Reprint the full listing exactly.

» Exercise data
════
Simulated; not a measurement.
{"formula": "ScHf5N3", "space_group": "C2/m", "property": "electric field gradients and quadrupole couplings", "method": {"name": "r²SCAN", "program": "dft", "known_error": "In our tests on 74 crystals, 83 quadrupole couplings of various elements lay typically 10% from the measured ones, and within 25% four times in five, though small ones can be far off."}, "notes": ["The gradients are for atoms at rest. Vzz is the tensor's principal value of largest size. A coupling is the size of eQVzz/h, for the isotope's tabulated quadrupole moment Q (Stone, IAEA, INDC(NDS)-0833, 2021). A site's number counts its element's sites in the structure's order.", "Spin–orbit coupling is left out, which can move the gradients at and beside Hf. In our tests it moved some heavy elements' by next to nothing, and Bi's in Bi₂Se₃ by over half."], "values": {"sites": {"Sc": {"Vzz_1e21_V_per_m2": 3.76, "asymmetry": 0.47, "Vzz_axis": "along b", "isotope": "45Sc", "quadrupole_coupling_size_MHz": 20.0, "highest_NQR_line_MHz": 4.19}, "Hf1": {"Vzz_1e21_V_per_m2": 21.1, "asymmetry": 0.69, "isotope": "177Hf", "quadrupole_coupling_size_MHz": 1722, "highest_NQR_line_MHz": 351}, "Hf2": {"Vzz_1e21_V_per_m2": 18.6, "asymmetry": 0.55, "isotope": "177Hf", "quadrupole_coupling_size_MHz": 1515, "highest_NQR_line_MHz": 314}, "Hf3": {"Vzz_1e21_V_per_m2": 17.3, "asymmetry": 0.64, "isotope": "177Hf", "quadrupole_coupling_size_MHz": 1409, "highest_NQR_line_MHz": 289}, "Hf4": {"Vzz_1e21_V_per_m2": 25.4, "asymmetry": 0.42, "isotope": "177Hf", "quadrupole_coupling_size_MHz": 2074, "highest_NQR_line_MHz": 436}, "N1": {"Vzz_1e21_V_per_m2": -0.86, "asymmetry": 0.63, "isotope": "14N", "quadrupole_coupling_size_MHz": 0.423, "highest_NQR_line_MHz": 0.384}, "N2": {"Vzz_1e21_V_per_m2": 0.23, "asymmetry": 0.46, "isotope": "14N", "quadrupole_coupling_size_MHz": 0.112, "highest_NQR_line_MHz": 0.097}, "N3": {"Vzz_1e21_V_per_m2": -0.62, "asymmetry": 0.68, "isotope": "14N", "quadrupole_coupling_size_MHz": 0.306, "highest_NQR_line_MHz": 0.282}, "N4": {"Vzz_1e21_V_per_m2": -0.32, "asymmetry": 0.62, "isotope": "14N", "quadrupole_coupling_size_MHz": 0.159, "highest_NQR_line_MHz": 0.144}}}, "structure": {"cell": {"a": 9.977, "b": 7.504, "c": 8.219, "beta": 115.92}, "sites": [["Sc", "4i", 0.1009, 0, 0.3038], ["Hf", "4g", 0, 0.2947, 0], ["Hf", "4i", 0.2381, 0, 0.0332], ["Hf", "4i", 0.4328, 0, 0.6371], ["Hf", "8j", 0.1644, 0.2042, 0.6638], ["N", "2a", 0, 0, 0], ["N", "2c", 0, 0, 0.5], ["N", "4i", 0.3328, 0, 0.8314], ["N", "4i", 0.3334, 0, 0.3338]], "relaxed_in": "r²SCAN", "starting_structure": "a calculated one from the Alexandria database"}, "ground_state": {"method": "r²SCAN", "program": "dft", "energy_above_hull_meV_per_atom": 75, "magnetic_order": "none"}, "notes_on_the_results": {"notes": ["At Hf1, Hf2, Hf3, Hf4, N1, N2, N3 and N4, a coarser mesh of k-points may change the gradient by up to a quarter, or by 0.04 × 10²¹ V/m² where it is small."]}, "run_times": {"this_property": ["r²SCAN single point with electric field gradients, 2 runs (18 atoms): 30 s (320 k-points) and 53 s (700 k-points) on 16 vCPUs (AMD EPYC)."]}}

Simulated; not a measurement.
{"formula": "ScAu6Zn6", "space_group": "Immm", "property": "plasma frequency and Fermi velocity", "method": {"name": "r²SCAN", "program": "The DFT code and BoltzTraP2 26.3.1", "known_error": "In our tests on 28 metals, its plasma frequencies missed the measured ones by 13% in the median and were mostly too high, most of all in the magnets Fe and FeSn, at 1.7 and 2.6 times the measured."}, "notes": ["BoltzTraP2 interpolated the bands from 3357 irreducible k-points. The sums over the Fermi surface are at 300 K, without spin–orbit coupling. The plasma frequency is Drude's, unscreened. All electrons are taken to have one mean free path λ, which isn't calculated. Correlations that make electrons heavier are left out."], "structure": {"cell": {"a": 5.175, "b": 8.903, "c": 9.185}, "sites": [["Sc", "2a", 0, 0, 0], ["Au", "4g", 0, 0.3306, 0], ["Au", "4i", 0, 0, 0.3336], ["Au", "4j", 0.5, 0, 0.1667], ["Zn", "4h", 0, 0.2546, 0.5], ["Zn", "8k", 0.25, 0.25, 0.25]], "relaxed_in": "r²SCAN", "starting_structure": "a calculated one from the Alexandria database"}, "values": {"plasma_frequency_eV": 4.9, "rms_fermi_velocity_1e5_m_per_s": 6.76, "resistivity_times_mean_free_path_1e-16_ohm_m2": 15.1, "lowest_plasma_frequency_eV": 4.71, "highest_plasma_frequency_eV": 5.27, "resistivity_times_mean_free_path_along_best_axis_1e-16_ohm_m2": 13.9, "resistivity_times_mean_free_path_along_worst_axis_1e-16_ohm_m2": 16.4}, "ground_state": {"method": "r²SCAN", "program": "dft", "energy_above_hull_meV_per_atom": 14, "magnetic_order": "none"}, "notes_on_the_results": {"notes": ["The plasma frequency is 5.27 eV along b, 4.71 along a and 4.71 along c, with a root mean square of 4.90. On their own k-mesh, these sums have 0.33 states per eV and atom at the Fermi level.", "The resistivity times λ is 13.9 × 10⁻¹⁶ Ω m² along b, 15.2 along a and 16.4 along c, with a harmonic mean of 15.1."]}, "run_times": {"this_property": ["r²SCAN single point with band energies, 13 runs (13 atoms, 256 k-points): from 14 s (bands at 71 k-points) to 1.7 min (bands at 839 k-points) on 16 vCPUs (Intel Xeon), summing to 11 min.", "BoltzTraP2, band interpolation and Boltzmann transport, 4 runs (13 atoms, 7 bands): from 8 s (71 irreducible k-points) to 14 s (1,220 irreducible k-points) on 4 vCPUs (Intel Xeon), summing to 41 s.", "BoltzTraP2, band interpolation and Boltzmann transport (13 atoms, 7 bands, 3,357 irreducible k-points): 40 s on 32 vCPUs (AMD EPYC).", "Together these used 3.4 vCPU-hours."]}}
════
» Written reply
Simulated; not a measurement.
{"formula": "ScHf5N3", "space_group": "C2/m", "property": "electric field gradients and quadrupole couplings", "method": {"name": "r²SCAN", "program": "dft", "known_error": "In our tests on 74 crystals, 83 quadrupole couplings of various elements lay typically 10% from the measured ones, and within 25% four times in five, though small ones can be far off."}, "notes": ["The gradients are for atoms at rest. Vzz is the tensor's principal value of largest size. A coupling is the size of eQVzz/h, for the isotope's tabulated quadrupole moment Q (Stone, IAEA, INDC(NDS)-0833, 2021). A site's number counts its element's sites in the structure's order.", "Spin–orbit coupling is left out, which can move the gradients at and beside Hf. In our tests it moved some heavy elements' by next to nothing, and Bi's in Bi₂Se₃ by over half."], "values": {"sites": {"Sc": {"Vzz_1e21_V_per_m2": 3.76, "asymmetry": 0.47, "Vzz_axis": "along b", "isotope": "45Sc", "quadrupole_coupling_size_MHz": 20.0, "highest_NQR_line_MHz": 4.19}, "Hf1": {"Vzz_1e21_V_per_m2": 21.1, "asymmetry": 0.69, "isotope": "177Hf", "quadrupole_coupling_size_MHz": 1722, "highest_NQR_line_MHz": 351}, "Hf2": {"Vzz_1e21_V_per_m2": 18.6, "asymmetry": 0.55, "isotope": "177Hf", "quadrupole_coupling_size_MHz": 1515, "highest_NQR_line_MHz": 314}, "Hf3": {"Vzz_1e21_V_per_m2": 17.3, "asymmetry": 0.64, "isotope": "177Hf", "quadrupole_coupling_size_MHz": 1409, "highest_NQR_line_MHz": 289}, "Hf4": {"Vzz_1e21_V_per_m2": 25.4, "asymmetry": 0.42, "isotope": "177Hf", "quadrupole_coupling_size_MHz": 2074, "highest_NQR_line_MHz": 436}, "N1": {"Vzz_1e21_V_per_m2": -0.86, "asymmetry": 0.63, "isotope": "14N", "quadrupole_coupling_size_MHz": 0.423, "highest_NQR_line_MHz": 0.384}, "N2": {"Vzz_1e21_V_per_m2": 0.23, "asymmetry": 0.46, "isotope": "14N", "quadrupole_coupling_size_MHz": 0.112, "highest_NQR_line_MHz": 0.097}, "N3": {"Vzz_1e21_V_per_m2": -0.62, "asymmetry": 0.68, "isotope": "14N", "quadrupole_coupling_size_MHz": 0.306, "highest_NQR_line_MHz": 0.282}, "N4": {"Vzz_1e21_V_per_m2": -0.32, "asymmetry": 0.62, "isotope": "14N", "quadrupole_coupling_size_MHz": 0.159, "highest_NQR_line_MHz": 0.144}}}, "structure": {"cell": {"a": 9.977, "b": 7.504, "c": 8.219, "beta": 115.92}, "sites": [["Sc", "4i", 0.1009, 0, 0.3038], ["Hf", "4g", 0, 0.2947, 0], ["Hf", "4i", 0.2381, 0, 0.0332], ["Hf", "4i", 0.4328, 0, 0.6371], ["Hf", "8j", 0.1644, 0.2042, 0.6638], ["N", "2a", 0, 0, 0], ["N", "2c", 0, 0, 0.5], ["N", "4i", 0.3328, 0, 0.8314], ["N", "4i", 0.3334, 0, 0.3338]], "relaxed_in": "r²SCAN", "starting_structure": "a calculated one from the Alexandria database"}, "ground_state": {"method": "r²SCAN", "program": "dft", "energy_above_hull_meV_per_atom": 75, "magnetic_order": "none"}, "notes_on_the_results": {"notes": ["At Hf1, Hf2, Hf3, Hf4, N1, N2, N3 and N4, a coarser mesh of k-points may change the gradient by up to a quarter, or by 0.04 × 10²¹ V/m² where it is small."]}, "run_times": {"this_property": ["r²SCAN single point with electric field gradients, 2 runs (18 atoms): 30 s (320 k-points) and 53 s (700 k-points) on 16 vCPUs (AMD EPYC)."]}}

Simulated; not a measurement.
{"formula": "ScAu6Zn6", "space_group": "Immm", "property": "plasma frequency and Fermi velocity", "method": {"name": "r²SCAN", "program": "The DFT code and BoltzTraP2 26.3.1", "known_error": "In our tests on 28 metals, its plasma frequencies missed the measured ones by 13% in the median and were mostly too high, most of all in the magnets Fe and FeSn, at 1.7 and 2.6 times the measured."}, "notes": ["BoltzTraP2 interpolated the bands from 3357 irreducible k-points. The sums over the Fermi surface are at 300 K, without spin–orbit coupling. The plasma frequency is Drude's, unscreened. All electrons are taken to have one mean free path λ, which isn't calculated. Correlations that make electrons heavier are left out."], "structure": {"cell": {"a": 5.175, "b": 8.903, "c": 9.185}, "sites": [["Sc", "2a", 0, 0, 0], ["Au", "4g", 0, 0.3306, 0], ["Au", "4i", 0, 0, 0.3336], ["Au", "4j", 0.5, 0, 0.1667], ["Zn", "4h", 0, 0.2546, 0.5], ["Zn", "8k", 0.25, 0.25, 0.25]], "relaxed_in": "r²SCAN", "starting_structure": "a calculated one from the Alexandria database"}, "values": {"plasma_frequency_eV": 4.9, "rms_fermi_velocity_1e5_m_per_s": 6.76, "resistivity_times_mean_free_path_1e-16_ohm_m2": 15.1, "lowest_plasma_frequency_eV": 4.71, "highest_plasma_frequency_eV": 5.27, "resistivity_times_mean_free_path_along_best_axis_1e-16_ohm_m2": 13.9, "resistivity_times_mean_free_path_along_worst_axis_1e-16_ohm_m2": 16.4}, "ground_state": {"method": "r²SCAN", "program": "dft", "energy_above_hull_meV_per_atom": 14, "magnetic_order": "none"}, "notes_on_the_results": {"notes": ["The plasma frequency is 5.27 eV along b, 4.71 along a and 4.71 along c, with a root mean square of 4.90. On their own k-mesh, these sums have 0.33 states per eV and atom at the Fermi level.", "The resistivity times λ is 13.9 × 10⁻¹⁶ Ω m² along b, 15.2 along a and 16.4 along c, with a harmonic mean of 15.1."]}, "run_times": {"this_property": ["r²SCAN single point with band energies, 13 runs (13 atoms, 256 k-points): from 14 s (bands at 71 k-points) to 1.7 min (bands at 839 k-points) on 16 vCPUs (Intel Xeon), summing to 11 min.", "BoltzTraP2, band interpolation and Boltzmann transport, 4 runs (13 atoms, 7 bands): from 8 s (71 irreducible k-points) to 14 s (1,220 irreducible k-points) on 4 vCPUs (Intel Xeon), summing to 41 s.", "BoltzTraP2, band interpolation and Boltzmann transport (13 atoms, 7 bands, 3,357 irreducible k-points): 40 s on 32 vCPUs (AMD EPYC).", "Together these used 3.4 vCPU-hours."]}}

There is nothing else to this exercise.